Today’s podcast is about the word “run”. You know what “run” means. If you are late, you have to run to catch the train. In a football game, the players run after the ball. But we can use “run” in lots of other ways as well. As we shall see.
Last week, I visited Ludlow, which is a town about one and a half hours’ drive from Birmingham. It is an old market town. There is a castle, and lots of “black and white” half-timbered buildings. A friend of mine runs a hotel in Ludlow, and that is where we stayed. From Ludlow, we drove along a road which runs beside a river to another town – even smaller – called Knighton. Knighton is in Wales, not England. You know that you are in Wales because all the road signs are in the Welsh language as well as in English.
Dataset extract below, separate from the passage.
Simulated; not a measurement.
{"formula": "Ga2SbAs", "space_group": "I-42d", "property": "lattice thermal conductivity", "of": {"temperature_K": 600}, "method": {"name": "the phonons' Boltzmann equation with three-phonon, four-phonon and isotope scattering, and wave-like tunnelling between branches, on forces from r²SCAN+rVV10", "program": "The DFT code, phono3py 4.13 and FourPhonon 1.3, with our own scripts for the force constants", "known_error": "In our test of r²SCAN near 300 K on 44 crystals that are bonded in three dimensions, it lay typically 13% above single crystals' measured values and 50% above polycrystals', and one in ten was off by a factor of 2."}, "notes": ["Sb and As are ordered here on sites with like surroundings, over which a real sample may mix them at random. The conductivity is the ordered model's. Scattering by disorder is left out, so the disordered alloy's may be several times lower, above all where it mixes unlike masses.", "The conductivity is a mean over directions, for the perfect lattice as it is at 0 K, whether or not that survives to this temperature.", "The force constants were fitted to the forces in 140 randomly displaced supercells, with Born charges found by perturbation theory with r²SCAN.", "The strongest bonds set the cubic forces' share, which says little of a loosely held atom.", "The carriers' medians are weighted by the heat that each mode carries, and that of the free path needn't be the product of the other two. These medians follow whichever modes still carry the heat, so more scattering can raise them.", "Branches are counted from the lowest at each wavevector.", "The phonons' mesh has 1,210 wavevectors, and a listed mode's share of the heat is that of all its equivalent wavevectors together. The modes nearest Γ also stand for the longer waves that the mesh misses, so their shares, and those of the lowest frequencies, depend on the mesh. The four-phonon rates are sampled at random, so the lifetime and share of a mode that is scattered mostly that way can be far off.", "Tunnelling between branches is in the conductivity, and is left out of the shares of the heat and of the medians. Tunnelling isn't calculated again for any figure in grains, with one isotope or without four-phonon scattering.", "The grains' walls are taken to scatter every phonon.", "Wavevectors q are in the reciprocal axes of the conventional cell.", "The values leave out spin–orbit coupling.", "The remaining notes are on the crystal's structure and ground state.", "Without spin–orbit coupling, a narrow gap in r²SCAN+rVV10 of a compound of Sb, Te, Hg or Tl can be too wide as well as too narrow.", "With spin–orbit coupling a gap in r²SCAN+rVV10 is usually too narrow, so it needn't be nearer the real one than the gap without."], "structure": {"cell": {"a": 5.88, "c": 11.717}, "sites": [["Ga", "8d", 0.2749, 0.25, 0.125], ["Sb", "4a", 0, 0, 0], ["As", "4b", 0, 0, 0.5]], "relaxed_in": "r²SCAN+rVV10", "starting_structure": "a calculated one from the Alexandria database"}, "values": {"conductivity_W_per_m_K": 9.8, "conductivity_by_axis_W_per_m_K": {"a": 10, "b": 10, "c": 9.0}, "isotopically_pure_conductivity_W_per_m_K": 9.8, "conductivity_in_100_nm_grains_W_per_m_K": 5.1, "lattice_thermal_diffusivity_mm2_per_s": 6.1, "isochoric_heat_capacity_MJ_per_m3_K": 1.61, "heat_carriers": {"median_free_path_nm": 84, "median_speed_km_per_s": 2.4, "median_lifetime_ps": 33, "percent_of_heat_capacity_that_carries_half_the_heat": 1.2}, "frequency_below_which_heat_is_carried_cm-1": {"50%": 45, "90%": 109}, "percent_of_heat_by_frequency_cm-1": {"0 to 20": 11, "20 to 40": 30, "40 to 60": 26, "60 to 80": 12, "80 to 100": 7, "100 to 120": 6, "120 to 140": 3, "over 140": 4}, "percent_of_heat_by_branch": {"1": 27, "2": 23, "3": 21, "4": 2, "5": 3, "6": 4, "7 to 24": 19}, "modes_that_carry_the_most_heat": [{"branch": 3, "at": "q = (1/11, 0, 0)", "equivalent_wavevectors": 4, "frequency_cm-1": 22, "speed_km_per_s": 4.3, "lifetime_ps": 210, "percent_of_heat": 4.8}, {"branch": 1, "at": "q = (1/11, 0, 1/5)", "equivalent_wavevectors": 8, "frequency_cm-1": 17, "speed_km_per_s": 2.1, "lifetime_ps": 300, "percent_of_heat": 3.1}, {"branch": 3, "at": "q = (1/11, 0, 1/5)", "equivalent_wavevectors": 8, "frequency_cm-1": 36, "speed_km_per_s": 4.5, "lifetime_ps": 56, "percent_of_heat": 2.6}, {"branch": 1, "at": "q = (1/11, 0, 0)", "equivalent_wavevectors": 4, "frequency_cm-1": 15, "speed_km_per_s": 2.9, "lifetime_ps": 250, "percent_of_heat": 2.6}, {"branch": 2, "at": "q = (1/11, 0, 0)", "equivalent_wavevectors": 4, "frequency_cm-1": 15, "speed_km_per_s": 2.9, "lifetime_ps": 220, "percent_of_heat": 2.3}, {"branch": 2, "at": "q = (1/11, 0, 1/5)", "equivalent_wavevectors": 8, "frequency_cm-1": 23, "speed_km_per_s": 2.9, "lifetime_ps": 100, "percent_of_heat": 1.9}, {"branch": 3, "at": "q = (0, 0, 1/5)", "equivalent_wavevectors": 2, "frequency_cm-1": 24, "speed_km_per_s": 4.2, "lifetime_ps": 150, "percent_of_heat": 1.9}, {"branch": 1, "at": "q = (2/11, 1/11, 1/5)", "equivalent_wavevectors": 16, "frequency_cm-1": 30, "speed_km_per_s": 2.4, "lifetime_ps": 91, "percent_of_heat": 1.7}], "heat_capacity_weighted_anharmonic_linewidth_percent_of_frequency": 1.2, "cubic_forces_at_classical_thermal_displacements_percent_of_harmonic": 24, "four_phonon_percent_of_heat_carrying_phonons_scattering": 17, "tunnelling_percent_of_conductivity": 2}, "ground_state": {"method": "r²SCAN+rVV10", "program": "dft", "energy_above_hull_meV_per_atom": 17, "magnetic_order": "none"}, "notes_on_the_results": {"notes": ["The conductivity would be 23% higher without four-phonon scattering, and unchanged in the relaxation-time approximation.", "Our own correction for the longest sound waves, which phono3py's mesh samples poorly, gives 11% of the conductivity.", "A separate calculation of its harmonic spectrum, by frozen waves, found no imaginary mode at its own wavevectors."]}, "run_times": {"this_property": ["Drawing of randomly displaced supercells: 1 s on 4 vCPUs (Intel Xeon).", "r²SCAN+rVV10 single point, 116 runs: from 5 s (32 atoms, 9 k-points) to 18 s (40 atoms, 12 k-points) on 16 vCPUs (AMD EPYC), summing to 21 min.", "r²SCAN+rVV10 single point, 28 runs (24 atoms): from 15 s (9 k-points) to 26 s (12 k-points) on 4 vCPUs (AMD EPYC), summing to 9.4 min.", "r²SCAN DFPT permittivity and Born charges with their ground state (8 atoms, 200 k-points, further k-points of its own for the field's response): 61 s on 16 vCPUs (AMD EPYC).", "phono3py and FourPhonon, phonon Boltzmann transport with three-phonon scattering and randomly sampled four-phonon processes, after a fit of force constants to given forces (8 atoms, 1,210 three-phonon q-points): 3.8 min on 16 vCPUs (AMD EPYC).", "Together these used 7.6 vCPU-hours."]}}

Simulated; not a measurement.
{"formula": "TiNb2Se2S4", "space_group": "R3m", "property": "relaxed structure and formation energy", "method": {"name": "r²SCAN+rVV10", "program": "dft", "known_error": "On layered crystals in our tests, it missed measured formation enthalpies by 0.08 eV per atom and volumes by 1.9% on average. Its competing phases and elements may have used any of our builds. Put on one zero, their energies agreed within 0.13 meV per atom in nine of ten, but about one magnetic run in fifty ended in another state."}, "notes": ["A learned potential took the relaxation's first steps, and DFT finished it. No distortion of lower symmetry was looked for, except any that an order of spins or orbitals brings, so the crystal may be unstable against one.", "The hull is built from a list of measured and predicted phases of these elements, in the same method. Most of those were relaxed by a learned potential and then loosely by DFT, which in a few left the potential's cell as it was.", "In our tests the cohesive energies of 22 transition metals missed by 0.4 eV per atom on average, and a compound carries its elements' errors in proportion.", "The states at the Fermi level are averaged over about 0.1 eV.", "A label such as Nb1 counts that element's sites, in the structure's order.", "Our list of phases has no other structure of this formula, so none was compared.", "r²SCAN+rVV10 can give a metal moments that are too large, or that the real one lacks, and can choose the wrong order."], "caution": "Some of these results are doubtful; see the notes after them.", "values": {"formation_energy_eV_per_atom": -1.195, "energy_above_hull_meV_per_atom": 78, "cohesive_energy_eV_per_atom": 5.21, "band_gap_eV": 0.0, "states_at_fermi_level_per_eV_per_atom": 0.33, "unenhanced_sommerfeld_coefficient_mJ_per_K2_per_mol_of_atoms": 0.77, "density_g_per_cm3": 4.65, "volume_Å3_per_atom": 20.62, "magnetic_order": "ferromagnetic", "kind_of_order_is_decided_in_this_method": false, "net_moment_μB_per_formula_unit": 1.57, "dimensions_of_bonding": 2, "is_polar": true, "nearest_neighbours_Å": {"Nb–S": 2.49, "Ti–Se": 2.54}, "neighbours": {"Ti": "6 Se at 2.54 Å and 6 Ti at 3.39 Å [TiSe₆ trigonal prism]", "Nb1 and Nb2": "6 S at 2.49 Å and 6 Nb at 3.39 Å [NbS₆ trigonal prism]", "Se1 and Se2": "3 Ti at 2.54 Å", "S1, S2, S3 and S4": "3 Nb at 2.49 Å"}, "lowest_mixture_of_other_formulas": [{"formula": "TiNb4S8", "space_group": "P6_3/mmc", "share_of_atoms": 0.481, "formation_energy_eV_per_atom": -1.45, "structure_is_from": "the Materials Project"}, {"formula": "NbSe3", "space_group": "P2_1/m", "share_of_atoms": 0.296, "formation_energy_eV_per_atom": -0.801, "structure_is_from": "the Materials Project"}, {"formula": "TiS2", "space_group": "P-3m1", "share_of_atoms": 0.222, "formation_energy_eV_per_atom": -1.515, "structure_is_from": "the Materials Project"}], "energy_above_that_mixture_meV_per_atom": 78}, "structure": {"cell": {"a": 3.385, "c": 56.113}, "sites": [["Ti", "3a", 0, 0, 0], ["Nb", "3a", 0, 0, 0.2208], ["Nb", "3a", 0, 0, 0.7783], ["Se", "3a", 0, 0, 0.3044], ["Se", "3a", 0, 0, 0.3623], ["S", "3a", 0, 0, 0.0841], ["S", "3a", 0, 0, 0.1392], ["S", "3a", 0, 0, 0.86], ["S", "3a", 0, 0, 0.9151]], "relaxed_in": "r²SCAN+rVV10", "before_relaxation": {"source": "a calculated one from the Alexandria database", "space_group": "P3m1", "cell": {"a": 3.394, "c": 21.069}, "sites": [["Ti", "1a", 0, 0, 0], ["Nb", "1a", 0, 0, 0.3487], ["Nb", "1b", "1/3", "2/3", 0.6709], ["Se", "1b", "1/3", "2/3", 0.0782], ["Se", "1b", "1/3", "2/3", 0.9218], ["S", "1a", 0, 0, 0.5971], ["S", "1a", 0, 0, 0.7448], ["S", "1b", "1/3", "2/3", 0.2748], ["S", "1b", "1/3", "2/3", 0.4225]]}}, "notes_on_the_results": {"notes": ["The crystal's relaxation began in space group P3m1 with 9 atoms in the primitive cell, and didn't keep that symmetry.", "Through its 6 Se, Ti shares edges with 6 Ti. Through its 6 S, each Nb shares edges with 6 Nb.", "The strongest bonds, judged by their lengths, form layers, and the shortest contact between those is S–S at 3.61 Å.", "The formation energy is relative to ω-Ti (lower in r²SCAN+rVV10 than its usual form), bcc Nb, trigonal Se and orthorhombic S₈.", "The magnetic order is undecided, since the lowest states are too close to rank with confidence."]}, "run_times": {"relaxation_and_ground_state": ["The learned potential PET-MAD, first guess at the structure, which DFT may not use (9 atoms): 12 s on 4 vCPUs (Intel Xeon).", "r²SCAN+rVV10 single point, 13 runs (9 atoms): from 13 s (225 k-points, light settings) to 29 s (216 k-points, spin-polarised, light settings) on 4 vCPUs (AMD EPYC), summing to 4.2 min.", "r²SCAN+rVV10 single point, 23 runs (spin-polarised): from 7 s (9 atoms, 288 k-points, light settings) to 1.9 min (36 atoms, 144 k-points, light settings) on 16 vCPUs (AMD EPYC), summing to 15 min.", "r²SCAN+rVV10 relaxation, 16 runs (spin-polarised): from 23 s (9 atoms, 242 k-points, 6 steps) to 3.5 min (36 atoms, 160 k-points, 5 steps) on 16 vCPUs (AMD EPYC), summing to 21 min.", "r²SCAN+rVV10 single point, 2 runs (18 atoms, 108 k-points, spin-polarised, light settings): 75 s to 2.9 min each on 16 vCPUs (AMD EPYC).", "r²SCAN+rVV10 single point with band energies, 3 runs (9 atoms, 480 k-points, spin-polarised): from 30 s (bands at 30 k-points) to 61 s (bands at 341 k-points) on 16 vCPUs (AMD EPYC), summing to 2.1 min.", "Together these used 12 vCPU-hours."]}}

The border between England and Wales has been peaceful now for hundreds of years. But it was not always like that. In the eighth century, King Offa ruled a kingdom called Mercia in central England. He had trouble with the Welsh. He built a great wall of earth and a ditch along the western border of Mercia to help to defend his kingdom. (He didn’t build it himself, of course – he sent thousands of his men to do it for him!) His wall is called Offa’s Dyke, and you can see the remains of it today. In fact there is a footpath which runs all the way along Offa’s Dyke. It starts in Prestatyn in north Wales and runs to Chepstow in the south. It crosses wild hills and beautiful valleys and is perhaps the finest long-distance footpath in Britain. Knighton is about half way along the footpath, and the local tourist authority runs an information centre there, where you can learn more about Offa’s Dyke.
Look at some of the ways we can use the word “run”.
My friend runs a hotel.
The tourist authority runs an information centre.
The road runs beside the river.
The Offa’s Dyke footpath runs from Prestatyn to Chepstow.
My local bus route runs from Druids Heath in south Birmingham to the city centre.
The buses run from 5am to midnight.
At weekends they run every hour throughout the night as well.
The play runs at the theatre from 7 to 27 March.
Last week, my car broke down. But now it is running fine.
Sometimes, I leave my computer running all night.
On Saturdays, the train runs 10 minutes earlier than on other days.
So you will have to run to catch it.